The FA party did the route free and rated it 11d. EE repeated it later and rated it 12a. I don't think Fry and Battey were with him on that occasion. Not sure where this FFA nonsense came from.
By Craig Fry
Jan 30, 2011
rating: 5.12b 7b 26 VIII+ 26 E5 6b

This was my route, I worked it about 3 days and couldn't get past the crux 5.12 section mid way up the crack, Todd did a lot of work too. Todd came up with the name.

Meanwhile, they may have aided it, I don't remember that, and is disturbing to report it as an aid route (I'm not sure why it was?)

But I got Eric Ericsson to come out as my rope gun, and he fired it, he said it was 5.12 a/b. I followed next, along with everybody else.

Why would DE say I didn't do it with EE, has his memory completely failed him!!
By Rob Stahl
From: San Diego, CA
Feb 10, 2011
rating: 5.11d 7a 24 VIII 25 E5 6a

I am pretty sure that Todd Battey and Dave Evans climbed the route free. I climbed it with 1 fall at the crux. I also placed the bolt below the 1 finger hole from a hook. The hold I was hooking on subsequently broke off, making the move to the "hole" a little or difficult.

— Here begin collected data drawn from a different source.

Calculated properties

rutile germanium dioxide (P42/mnm), N incorporated on the O sublattice, charge state -1, free-carrier scattering neglected, defect concentration 1 × 10²⁰ cm⁻³; PBEsol (partly with r²SCAN force constants) + T-matrix and Boltzmann transport (remark: the same calculation in r2SCAN missed its lab check on dopants that give free carriers; the defect's scattering is probably a little low); phonon thermal conductivity normal to the c-axis at 300 K 35.6 W/(m K); lattice thermal conductivity along the c axis at 300 K 57.9 W/(m K)
monoclinic gallium oxide, F incorporated on the O sublattice, threefold-coordinated O site with two octahedral Ga neighbors, charge state +1, free-carrier scattering neglected, defect concentration 1×10²⁰ cm⁻³, directionally averaged; HSE06 (partly with r²SCAN force constants) + T-matrix and Boltzmann transport (remark: the same calculation in r2SCAN missed its lab check on dopants that give free carriers; the defect's scattering is probably a little low); lattice thermal conductivity at 300 K with a boundary scattering length of 20 nm 5.32 W/(m K); lattice thermal conductivity at 300 K with a boundary scattering length of 100 nm 8.46 W/(m K); lattice thermal conductivity at 300 K with a boundary scattering length of 1000 nm 12.7 W/(m K)
β-silicon nitride (P63/m), Sc incorporated on the Si sublattice, charge state -1, free-carrier scattering neglected, defect concentration 1 × 10²⁰ cm⁻³, directionally averaged; HSE06 (partly with r²SCAN force constants) + T-matrix and Boltzmann transport (remark: the same calculation in r2SCAN missed its lab check on dopants that give free carriers; the defect's scattering is probably a little low; this method makes the pure crystal's conductivity far too high); κ_lat at 300 K with the defect modeled as a pure force-constant perturbation 90.6 W/(m K)
sapphire (alumina), Hf incorporated on the Al sublattice, charge state +1, free-carrier scattering neglected, directionally averaged; r²SCAN + T-matrix and Boltzmann transport (remark: this method missed its lab check on dopants that give free carriers; the defect's scattering is probably a little low; may not be converged in the phonon mesh); lattice thermal conductivity κL (300 K, 1e17 defects/cm³) 39.5 W/(m K); phonon thermal conductivity at 300 K and a defect density of 1 × 10¹⁸ cm⁻³ 39.0 W/(m K); κph (T = 300 K, n_def = 1 × 10¹⁹ cm⁻³) 36.3 W/(m K); lattice contribution to the thermal conductivity at 300 K with 1 × 10²⁰ defects per cm³ 26.6 W/(m K); κL at 300 K with 1 × 10²¹ defects/cm³ 11.2 W/(m K)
optB88-vdW gives Ba2ZrPbO6 [Fm-3m] (remark: doubtful) a hole effective mass (harmonic mean over directions) of 1.343 m₀. DFT (PBEsol) gives Sr2SnZrO6 [I4/m] (at the lattice parameters of Sr2SnTiO6) a ⟨dNN⟩ of 2.111 Å and an avg. NN distance at the Zr site (6 neighbors) of 2.032 Å.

First-principles data

crystal  case  method  remark  result
removal of one fluorine atom from an isolated Si2F6 molecule to leave SiF3SiF2  parent molecule: hexafluorodisilane  CCSD(T)//ωB97X-D3(BJ)  not checked against measurements  bond dissociation energy D_0 6.91 eV
Zr-doped BaTiO3 perovskite (3 Zr replacing Ti per 8 f.u.)  one quasirandom supercell, relaxed to zero stress, Cm, pseudocubic axes chosen so that a ≤ b ≤ c  PBEsol on r²SCAN+rVV10 geometries  not checked against measurements  average titanium Born charge along a 6.01 e; average Born dynamical charge of Ti along b 5.58 e; average dynamical effective charge of titanium in the c direction 5.58 e; average oxygen Born charge along a -2.99 e; average Born dynamical charge of O along b -2.89 e; average dynamical effective charge of oxygen in the c direction -2.89 e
We ran DFT (r2SCAN) on the (10-14) face of TiNbC2 [R-3m, no. 166] and found that its r2SCAN-calculated hydrogen adsorption energy ΔE_H is 0.04 eV, its r2SCAN-calculated nitrogen adsorption energy ΔE_N is 0.15 eV and its r²SCAN adsorption energy difference ΔE_H* − ΔE_N* is -0.103 eV.
When the (001) face of La2NiRh [Amm2, no. 38] is calculated with DFT (r2SCAN), the r2SCAN-calculated hydrogen adsorption energy ΔE_H is -0.80 eV, the adsorption energy of CO calculated with the r²SCAN functional is -2.245 eV and the r2SCAN adsorption energy of H relative to that of CO is 1.44 eV.
When the (11-22) surface of BiCo2O6 [P-31m] (slab: large) is calculated with DFT (r2SCAN), the r2SCAN-calculated hydrogen adsorption energy ΔE_H is -2.19 eV.
When the (101) face of CuRh2O4 [I4_1/amd, no. 141] is calculated with DFT (r2SCAN), the r2SCAN-calculated hydrogen adsorption energy ΔE_H is -1.39 eV, the r2SCAN-calculated sulfur adsorption energy ΔE_S is -0.57 eV and the r²SCAN adsorption energy difference ΔE_H* − ΔE_S* is -0.82 eV.
We ran DFT (r2SCAN) on the (110) surface of GdNi2Ga [Pna21] (slab: large) and found that its r2SCAN-calculated hydrogen adsorption energy ΔE_H is -0.938 eV, its adsorption energy of CO calculated with the r²SCAN functional is -2.54 eV and its r2SCAN adsorption energy of H relative to that of CO is 1.60 eV.
When the (110) surface of Heusler Cu2TiIn [Fm-3m] (slab: large) is calculated with DFT (r2SCAN), the r2SCAN-calculated hydrogen adsorption energy ΔE_H is -0.76 eV.
When the (10-12) surface of CaHf2P3 [P-3m1] is calculated with DFT (r2SCAN), the r2SCAN-calculated hydrogen adsorption energy ΔE_H is 0.21 eV.
When the (010) face of Zr3CdO [Cmcm, no. 63] (slab: large) is calculated with DFT (r2SCAN), the r2SCAN-calculated hydrogen adsorption energy ΔE_H is -1.35 eV.
When the (20-21) surface of ScPd6Si4 [P-6m2] is calculated with DFT (r2SCAN), the r2SCAN-calculated hydrogen adsorption energy ΔE_H is -0.62 eV, the r2SCAN-calculated sulfur adsorption energy ΔE_S is -1.87 eV and the r²SCAN adsorption energy difference ΔE_H* − ΔE_S* is 1.25 eV.
We ran DFT (r2SCAN) on the (111) face of TiIrBe4 [F-43m, no. 216] and found that its r2SCAN-calculated hydrogen adsorption energy ΔE_H is -1.20 eV, its r2SCAN-calculated nitrogen adsorption energy ΔE_N is -2.18 eV and its r²SCAN adsorption energy difference ΔE_H* − ΔE_N* is 0.978 eV.
When the (0001) face of Zr6CN2 [P-31m, no. 162] is calculated with DFT (r2SCAN), the r2SCAN-calculated hydrogen adsorption energy ΔE_H is -1.44 eV.
When the (201) face of MnNi4Zn3 [P4/mmm, no. 123] (slab: large) is calculated with DFT (r2SCAN), the r2SCAN-calculated hydrogen adsorption energy ΔE_H is -0.812 eV, the adsorption energy of CO calculated with the r²SCAN functional is -1.77 eV and the r2SCAN adsorption energy of H relative to that of CO is 0.96 eV.
When Sr2Cu5Al5 [Cmmm] (slab: large) is calculated with DFT (r2SCAN) (remark: −0.81 eV on another face), the r2SCAN-calculated hydrogen adsorption energy ΔE_H is -0.544 eV.
When the (001) face of ε-Cu3Sb is calculated with DFT (r2SCAN), the r2SCAN-calculated hydrogen adsorption energy ΔE_H is -0.444 eV.
When the (11-21) surface of NbMnGe [P-62m] is calculated with DFT (r2SCAN), the r2SCAN-calculated hydrogen adsorption energy ΔE_H is -1.03 eV, the adsorption energy of OH calculated with the r²SCAN functional is -1.745 eV and the r2SCAN adsorption energy of H relative to that of OH is 0.71 eV.
When the (111) face of Mn3Ni20P6 [Fm-3m, no. 225] is calculated with DFT (r2SCAN), the r2SCAN-calculated hydrogen adsorption energy ΔE_H is 0.06 eV, the r2SCAN-calculated oxygen adsorption energy ΔE_O is 0.39 eV and the r²SCAN adsorption energy difference ΔE_H* − ΔE_O* is -0.32 eV.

When Si5C3 in Cm (shear strain of +2.25% between the [001] and [010] directions) is calculated with DFT-r2SCAN, the mean distance to the closest neighbouring atom is 1.944 angstrom, the shortest Si–X distance (X in the first shell) is 1.871 angstrom and the longest Si bond length in the first coordination shell is 2.252 angstrom.
When zirconium diselenide in P21/c is calculated with DFT-PBEsol, the V/N is 23 Å^3/atom.
When zinc-blende MgSe in F-43m is calculated with DFT-PBE, the incompressibility is 45 GPa. Experiment gives MgSe (Fm-3m) a bulk modulus of 62.8 GPa (powder, energy-dispersive X-ray diffraction under pressure).
We ran DFT-r2SCAN on Pb2HfTiO6 in Pmm2 and found that its formation energy from the elements is -2.6 eV/atom.
We ran optB86b-vdW on stannic oxide in Fddd and found that its calculated bandgap is 1.9 eV. Measurements on SnO2 (phase not stated) find a band gap of 3.5 eV (approximate value, undoped n-type).
When SnSi2 in P6/mmm is calculated with DFT-PBEsol, the density is 4.956 g cm⁻³, the mean distance to the closest neighbouring atom is 2.638 angstrom, the a-axis lattice constant is 4.174 angstrom, the lattice constant c is 3.883 angstrom and the minimum distance from Sn to any other atom is 3.095 angstrom.
We ran PBE+U on GdMoO4F in P21/c and found that its V/N is 15 Å^3/atom.
We ran HSEsol on Lu2GaAlO6 in R3 (on the lattice of In2GaAlO6) and found that its calculated direct gap Eg,dir is 5.941 eV.
We ran DFT-PBEsol on Y2MnFeO6 in P-6m2 (at 4 gigapascals) (remark: not the ground state) and found that its calculated bandgap is 0.0 eV.
We ran DFT-PBEsol on NaBiS2 in R-3m (+1% uniaxial strain along [11-20]) and found that its lattice constant c is 20.11 angstrom, its density is 5.215 g cm⁻³, its mean distance to the closest neighbouring atom is 2.841 angstrom, its shortest S–X distance (X in the first shell) is 2.820 angstrom, its longest S bond length in the first coordination shell is 2.916 angstrom and its mean transverse strain ε_trans is -0.287 %.
We ran DFT-r2SCAN on Ni in Fm-3m (spins alternating (001) planes) and found that its maximum local spin moment is 0.263 Bohr magnetons. When Ni (Fm-3m) is measured, the ordered moment is 0.6 μB (for Ni, reduced to saturation at 0 K).
We ran DFT-r2SCAN on C14 Laves phase TiFe2 in P63/mmc ([0001] axis strained uniaxially by +1.2%) (remark: doubtful) and found that its density of states N(E) averaged over approximately EF ± 0.4 eV is 0.646 states/eV per atom, its degree of spin polarisation around EF is -13.81 % and its maximum local spin moment is 2.421 Bohr magnetons. In the lab, TiFe2 (P63/mmc) shows an ordered moment of 1.4 μB (for Fe, the largest, on the 6h site, at 4 K).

The first lead I heard about without a fall (redpoint) was by Eric, but I wasn't there. Don't remember who told me about that, but seemed credible at the time.
By D. Evans
From: Tustin, California
Feb 12, 2011

It was our route, there was no "my route" about it.
By toddgordon Gordon
From: Joshua Tree, California
Feb 13, 2011

I drilled one of the bolts and pushed the high point at the time;....It's MY, mine, my........(Don't be stealing my route;....dont' even look at it.....look the other way....)...
By D. Evans
From: Tustin, California
Feb 13, 2011

Todd (G), thanks for reminding us!
By Rob Stahl
From: San Diego, CA
Feb 15, 2011
rating: 5.11d 7a 24 VIII 25 E5 6a

By Battman
Aug 26, 2012

Here's what I remember. The Bloodline is one of the cleanest cracks at JT with some tricky thin face moves to get to the start of the splitter. I remember trading leads, yo-yo style, to get to the crack. Gordo and others had their moments of glory pushing the high point. We pushed it from the gound up. My best ground-up effort involved a couple hangs, and by the time I had done that A1 ascent I think some of us had top-roped this beautiful line. I remember Craig took another strong climber out there to bag the first lead, and he was shut down. When we took E out there, and it's OUT THERE, he fired the lead. He deserves the credit for the first clean lead.
By Benjamin Chapman
From: Small Town, USA
Jan 6, 2013

Hey Battman....nice summary of the events surrounding the FA of Bloodline. Great route name as well.